How one must be Jack-of-all trades in a country where no trades are known,
it is difficult to imagine unless on the spot.’—Mackay of Uganda.
‘Fear God and work hard .‘—Livingstone’s
last Advice to the Scholars of Scotland.
‘The best place in which to bring up
a child is an honest farmhouse.’—
John Locke, the Phi losofther.
‘If any one has a choice of birth
and training, let him fix upon a farmhouse.
‘—President M’Cosh of Princeton College.
To the words of Locke and M’Cosh
experience would add: provided the farm be not rack-rented, and the
farmer’s lot be midway between crushing poverty and enervating
superfluity; provided also that the family live in a genial Christian
atmosphere, and cherish a due appreciation of education.
Such homes have been the chief
nurseries and storehouses of Scotland’s intellectual and spiritual power,
and in such a home James Stewart spent his youth. It was the best
university in the world for the work of his life. It developed his powers
of endurance, which were to be so severely tested, and it gave him a
knowledge of farming, without which Lovedale and his life must have been
the poorer. He was then girded for his tasks, though he knew it not.

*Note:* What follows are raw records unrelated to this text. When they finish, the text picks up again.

O 5.567 3.173 10.137
O 0.965 4.751 10.144
O 4.618 7.946 10.125
O 0.062 9.557 10.141
O -4.613 11.147 10.116
Si 1.864 1.48 10.715
Si 10.2 3.063 10.73
Si 5.587 4.672 10.729
Si -3.627 7.851 10.748
Si 4.633 9.446 10.705
Si 0.055 11.055 10.734
Si 0.954 6.248 10.753
H -0.548 2.908 11.379
O -1.362 3.391 11.588
O 5.181 0.013 11.684
O 7.734 0.27 11.713
O 0.543 1.668 11.68
O 3.101 1.797 11.696
O 4.27 4.776 11.674
O 6.834 5.001 11.711
O 2.23 6.619 11.678
O 7.953 7.94 11.723
O -2.359 8.175 11.71
O 3.326 9.573 11.657
O 5.892 9.774 11.667
O 8.966 3.123 11.77
O -0.309 6.272 11.769
F -3.005 5.543 12.261
H -2.92 5.292 13.163
Si 7.866 0.312 13.332
Si 0.504 1.48 13.322
Si 3.247 1.89 13.309
Si 4.225 4.595 13.293
Si 6.956 5.066 13.331
Si 2.376 6.689 13.293
Si 7.903 7.8 13.346
Si -2.225 8.266 13.326
Si 3.304 9.403 13.28
Si 6.027 9.887 13.278
Si -1.299 10.997 13.307
Si 8.899 2.982 13.376
Si -0.346 6.169 13.394
O -5.82 11.063 13.633
O 4.291 3.038 13.689
O 3.416 7.847 13.678
O -1.21 9.446 13.708
O 8.924 1.432 13.794
O 2.884 5.264 13.847
O 7.905 6.263 13.821
O 3.779 0.481 13.868
O 1.798 2.214 13.941
O 7.531 3.664 13.869
O -0.314 4.66 13.948
O 6.572 8.505 13.887
O 1.947 10.031 13.852
O 4.573 10.179 13.908
O 6.411 0.599 13.959
O -0.818 2.062 14
O 5.497 5.315 13.961
O -1.651 6.903 13.972
O 0.942 6.961 13.962
O -3.678 8.527 13.971
O 10.082 3.778 14.159
Si -1.253 3.51 14.55
F -1.138 3.515 16.115

A slab (2 F, 16 H, 77 O and 35 Si atoms), relaxed in r2SCAN+rVV10 with the first 56 atoms held:
130
Lattice="12.8783 0 0 -6.4392 11.153 0 0 0 25" pbc="T T F"
O 4.898 0.035 6
H 0.004 0.703 6.009
O 0.299 1.628 6
H 8.283 2.296 6.009
O 8.578 3.221 6
H 3.683 3.89 6.009
O 3.978 4.815 6
H -0.916 5.483 6.009
O -0.621 6.408 6
H 7.363 7.076 6.009
O 7.658 8.001 6
H 2.764 8.669 6.009
O 3.058 9.595 6
H -1.836 10.263 6.009
H 6.634 0.006 6.192
H 2.035 1.599 6.192
H 10.314 3.192 6.192
H 5.714 4.786 6.192
H 1.115 6.379 6.192
H -3.484 7.972 6.192
H 4.794 9.565 6.192
O 7.541 0.274 6.441
O 2.942 1.867 6.441
O -1.658 3.46 6.441
O 6.621 5.053 6.441
O 2.022 6.647 6.441
O -2.578 8.24 6.441
O 5.701 9.833 6.441
Si 4.106 0.968 7.098
Si -0.493 2.562 7.098
Si 7.786 4.155 7.098
Si 3.187 5.748 7.098
Si -1.413 7.341 7.098
Si 6.866 8.935 7.098
Si 2.267 10.528 7.098
O 9.677 0.513 7.697
O 5.077 2.107 7.697
O 0.478 3.7 7.697
O 8.757 5.293 7.697
O 4.157 6.887 7.697
O -0.442 8.48 7.697
O -5.042 10.073 7.697
O -0.869 1.538 8.291
O 7.41 3.131 8.291
O 2.81 4.724 8.291
O -1.789 6.317 8.291
O 6.49 7.911 8.291
O 1.891 9.504 8.291
O -2.709 11.097 8.291
Si 10.744 0.739 8.89
Si 6.144 2.333 8.89
Si 1.545 3.926 8.89
Si -3.054 5.519 8.89
Si 5.225 7.113 8.89
Si 0.625 8.706 8.89
Si -3.974 10.299 8.89
O 10.226 4.062 9.446
O -3.58 8.84 9.445
O 6.549 0.88 9.454
O 1.945 2.471 9.454
O 5.627 5.659 9.456
O 1.021 7.252 9.456
O 4.708 10.44 9.454
O 10.149 1.571 10.135
O 5.554 3.166 10.135
O 0.954 4.76 10.134
O -3.64 6.349 10.139
O 4.634 7.947 10.134
O 0.035 9.542 10.134
O -4.561 11.132 10.137
Si 1.865 1.482 10.718
Si 10.141 3.074 10.707
Si 5.541 4.668 10.718
Si 0.944 6.262 10.723
Si -3.655 7.855 10.714
Si 4.625 9.449 10.717
Si 0.024 11.042 10.717
O 5.153 0.001 11.667
O 7.71 0.247 11.685
O 0.55 1.588 11.666
O 3.107 1.84 11.689
O 8.83 3.19 11.661
O -1.5 3.431 11.683
O 4.23 4.774 11.667
O 6.788 5.017 11.688
O -0.363 6.363 11.679
O 2.196 6.618 11.681
O 7.91 7.956 11.663
O -2.411 8.227 11.675
O 3.312 9.561 11.666
O 5.871 9.803 11.685
Si 7.836 0.314 13.301
Si 0.512 1.428 13.292
Si 3.234 1.913 13.306
Si 8.777 3.021 13.277
Si -1.345 3.505 13.29
Si 4.185 4.623 13.294
Si 6.909 5.105 13.303
Si -0.403 6.223 13.313
Si 2.317 6.698 13.299
Si 7.872 7.808 13.289
Si -2.285 8.289 13.293
Si 3.275 9.4 13.292
Si 5.996 9.875 13.302
Si -1.328 10.994 13.293
O 8.872 1.477 13.696
O 4.266 3.07 13.707
O -0.33 4.661 13.702
O 7.953 6.253 13.7
O 3.36 7.847 13.696
O -1.248 9.44 13.698
O -5.849 11.031 13.705
O -0.843 2.085 13.845
O 2.837 5.277 13.849
O -1.778 6.859 13.826
O 6.521 8.456 13.849
O 3.764 0.496 13.854
O 6.385 0.601 13.933
O 1.778 2.191 13.934
O 7.453 3.693 13.862
O 10.061 3.791 13.933
O 5.458 5.38 13.934
O 0.867 6.997 13.924
O -3.738 8.572 13.925
O 1.928 10.055 13.854
O 4.544 10.162 13.933
H 9.839 4.767 15.308
F 9.795 5.237 16.127
F -0.626 6.043 16.336
H -1.536 5.815 16.38

A slab (2 F, 16 H, 77 O and 35 Si atoms), relaxed in r2SCAN+rVV10 with the first 56 atoms held:
130
Lattice="12.8783 0 0 -6.4392 11.153 0 0 0 25" pbc="T T F"
O 4.898 0.035 6
H 0.004 0.703 6.009
O 0.299 1.628 6
H 8.283 2.296 6.009
O 8.578 3.221 6
H 3.683 3.89 6.009
O 3.978 4.815 6
H -0.916 5.483 6.009
O -0.621 6.408 6
H 7.363 7.076 6.009
O 7.658 8.001 6
H 2.764 8.669 6.009
O 3.058 9.595 6
H -1.836 10.263 6.009
H 6.634 0.006 6.192
H 2.035 1.599 6.192
H 10.314 3.192 6.192
H 5.714 4.786 6.192
H 1.115 6.379 6.192
H -3.484 7.972 6.192
H 4.794 9.565 6.192
O 7.541 0.274 6.441
O 2.942 1.867 6.441
O -1.658 3.46 6.441
O 6.621 5.053 6.441
O 2.022 6.647 6.441
O -2.578 8.24 6.441
O 5.701 9.833 6.441
Si 4.106 0.968 7.098
Si -0.493 2.562 7.098
Si 7.786 4.155 7.098
Si 3.187 5.748 7.098
Si -1.413 7.341 7.098
Si 6.866 8.935 7.098
Si 2.267 10.528 7.098
O 9.677 0.513 7.697
O 5.077 2.107 7.697
O 0.478 3.7 7.697
O 8.757 5.293 7.697
O 4.157 6.887 7.697
O -0.442 8.48 7.697
O -5.042 10.073 7.697
O -0.869 1.538 8.291
O 7.41 3.131 8.291
O 2.81 4.724 8.291
O -1.789 6.317 8.291
O 6.49 7.911 8.291
O 1.891 9.504 8.291
O -2.709 11.097 8.291
Si 10.744 0.739 8.89
Si 6.144 2.333 8.89
Si 1.545 3.926 8.89
Si -3.054 5.519 8.89
Si 5.225 7.113 8.89
Si 0.625 8.706 8.89
Si -3.974 10.299 8.89
O 10.22 4.062 9.447
O 5.623 5.656 9.449
O 6.544 0.879 9.456
O 1.943 2.472 9.452
O 1.031 7.254 9.457
O -3.572 8.845 9.453
O 4.703 10.437 9.453
O 10.155 1.573 10.136
O 5.554 3.167 10.136
O 0.954 4.76 10.135
O -3.643 6.352 10.136
O 4.641 7.945 10.139
O 0.034 9.538 10.134
O -4.567 11.132 10.133
Si 1.862 1.48 10.716
Si 10.139 3.076 10.715
Si 5.543 4.67 10.713
Si 0.943 6.26 10.716
Si -3.655 7.855 10.717
Si 4.628 9.449 10.72
Si 0.024 11.04 10.718
O 7.708 0.241 11.687
O 0.556 1.589 11.671
O 3.121 1.837 11.669
O 8.825 3.18 11.663
O -1.495 3.448 11.678
O 4.225 4.78 11.663
O 6.782 5.031 11.686
O -0.365 6.376 11.67
O 2.192 6.605 11.69
O 7.909 7.963 11.665
O -2.411 8.209 11.687
O 3.314 9.546 11.669
O 5.87 9.814 11.689
O -1.289 11.143 11.666
Si 7.834 0.317 13.304
Si 0.51 1.44 13.303
Si 3.239 1.909 13.284
Si 8.785 3.028 13.289
Si -1.371 3.504 13.296
Si 4.201 4.616 13.283
Si 6.916 5.105 13.302
Si -0.416 6.211 13.293
Si 2.311 6.701 13.3
Si 7.867 7.813 13.291
Si -2.287 8.285 13.304
Si 3.276 9.403 13.295
Si 6 9.89 13.307
Si -1.331 10.99 13.292
O 8.862 1.477 13.704
O 4.268 3.068 13.701
O -0.328 4.657 13.699
O 7.946 6.26 13.705
O 3.35 7.844 13.707
O -1.251 9.438 13.706
O -5.838 11.04 13.704
O 3.757 0.495 13.844
O -0.852 2.084 13.831
O 7.436 3.685 13.847
O 6.519 8.466 13.849
O 6.378 0.597 13.933
O 1.788 2.229 13.901
O 10.055 3.794 13.925
O 2.837 5.265 13.862
O 5.456 5.386 13.93
O -1.76 6.867 13.854
O 0.863 6.956 13.945
O -3.74 8.569 13.933
O 1.924 10.052 13.851
O 4.543 10.163 13.935
H 1.985 4.515 15.268
F 1.674 4.275 16.122
H 0.99 2.723 16.347
F 0.58 1.888 16.452

A slab (2 F, 16 H, 77 O and 35 Si atoms), relaxed in r2SCAN+rVV10 with the first 56 atoms held:
130
Lattice="12.8783 0 0 -6.4392 11.153 0 0 0 25" pbc="T T F"
O 4.898 0.035 6
H 0.004 0.703 6.009
O 0.299 1.628 6
H 8.283 2.296 6.009
O 8.578 3.221 6
H 3.683 3.89 6.009
O 3.978 4.815 6
H -0.916 5.483 6.009
O -0.621 6.408 6
H 7.363 7.076 6.009
O 7.658 8.001 6
H 2.764 8.669 6.009
O 3.058 9.595 6
H -1.836 10.263 6.009
H 6.634 0.006 6.192
H 2.035 1.599 6.192
H 10.314 3.192 6.192
H 5.714 4.786 6.192
H 1.115 6.379 6.192
H -3.484 7.972 6.192
H 4.794 9.565 6.192
O 7.541 0.274 6.441
O 2.942 1.867 6.441
O -1.658 3.46 6.441
O 6.621 5.053 6.441
O 2.022 6.647 6.441
O -2.578 8.24 6.441
O 5.701 9.833 6.441
Si 4.106 0.968 7.098
Si -0.493 2.562 7.098
Si 7.786 4.155 7.098
Si 3.187 5.748 7.098
Si -1.413 7.341 7.098
Si 6.866 8.935 7.098
Si 2.267 10.528 7.098
O 9.677 0.513 7.697
O 5.077 2.107 7.697
O 0.478 3.7 7.697
O 8.757 5.293 7.697
O 4.157 6.887 7.697
O -0.442 8.48 7.697
O -5.042 10.073 7.697
O -0.869 1.538 8.291
O 7.41 3.131 8.291
O 2.81 4.724 8.291
O -1.789 6.317 8.291
O 6.49 7.911 8.291
O 1.891 9.504 8.291
O -2.709 11.097 8.291
Si 10.744 0.739 8.89
Si 6.144 2.333 8.89
Si 1.545 3.926 8.89
Si -3.054 5.519 8.89
Si 5.225 7.113 8.89
Si 0.625 8.706 8.89
Si -3.974 10.299 8.89
O 1.039 7.252 9.446
O 4.704 10.436 9.449
O 6.54 0.878 9.456
O 1.954 2.475 9.453
O 10.222 4.066 9.457
O 5.619 5.657 9.455
O -3.577 8.845 9.453
O 10.154 1.573 10.135
O 5.552 3.167 10.136
O 0.95 4.758 10.133
O -3.646 6.354 10.134
O 4.634 7.944 10.136
O 0.035 9.537 10.136
O -4.562 11.134 10.135
Si 1.866 1.483 10.715
Si 10.138 3.075 10.724
Si 5.539 4.668 10.717
Si 0.943 6.262 10.706
Si -3.659 7.855 10.718
Si 4.623 9.448 10.714
Si 0.021 11.039 10.72
O 7.704 0.243 11.689
O 0.551 1.593 11.657
O 3.11 1.838 11.688
O 8.817 3.178 11.663
O -1.504 3.432 11.699
O 4.22 4.768 11.67
O 6.775 5.033 11.691
O -0.368 6.396 11.65
O 2.194 6.601 11.68
O 7.907 7.957 11.668
O -2.416 8.217 11.687
O 3.309 9.553 11.663
O 5.867 9.805 11.682
O -1.293 11.142 11.669
Si 7.831 0.321 13.305
Si 0.498 1.435 13.283
Si 3.225 1.903 13.304
Si 8.784 3.031 13.291
Si -1.373 3.505 13.322
Si 4.192 4.611 13.29
Si 6.909 5.1 13.308
Si -0.417 6.214 13.273
Si 2.308 6.706 13.288
Si 7.866 7.806 13.294
Si -2.289 8.282 13.303
Si 3.272 9.407 13.289
Si 5.996 9.881 13.298
Si -1.333 10.988 13.295
O 8.862 1.478 13.706
O 4.245 3.068 13.724
O -0.304 4.658 13.654
O 7.937 6.255 13.712
O 3.349 7.847 13.696
O -1.255 9.436 13.709
O -5.844 11.035 13.69
O -0.853 2.074 13.837
O 7.428 3.678 13.848
O -1.762 6.859 13.84
O 3.756 0.49 13.854
O 6.376 0.596 13.935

He was a moral engineer and
constructor of works for the uplift of the native. The aim was to raise
his whole life, and to raise it very high. It was plain that this could
not be done so long as the native scorned work. Stewart reverenced
industry as the mother, nurse, and guardian of many virtues, while sloth
converts the soul into the devil’s forge. His creed on its earthward side
was after Carlyle’s heart He believed thoroughly that work is the portion
of every son of Adam; that the best of it is, not the wages, but the work
itself well done; that honest work makes a man, and scamped work a scamp.
It was part of his creed that true religion should secure the best use of
a man’s whole self, and the taking out of the human stuff and providential
opportunities all that is in them.
‘Africa is the land of the
unemployed,’ Henry Drummond says in his Tropical Africa. This
saying is true only regarding the men. ‘What is the first commandment?’ a
Lovedale boy was asked. ‘Thou shalt do no work,’ was the reply.
It was not only that agriculture is
the stable base of a nation’s prosperity, but there could be no true
manhood or Christianity without cheerful and steady toil. The Africans of
all tribes used to believe that all the manual labour should be done by
the women, and that fighting, raiding, and hunting were the only manly
occupations. Many of them still believe that. It is said that a magistrate
once presented to Cetewayo, in the name of the Queen, a number of barrows.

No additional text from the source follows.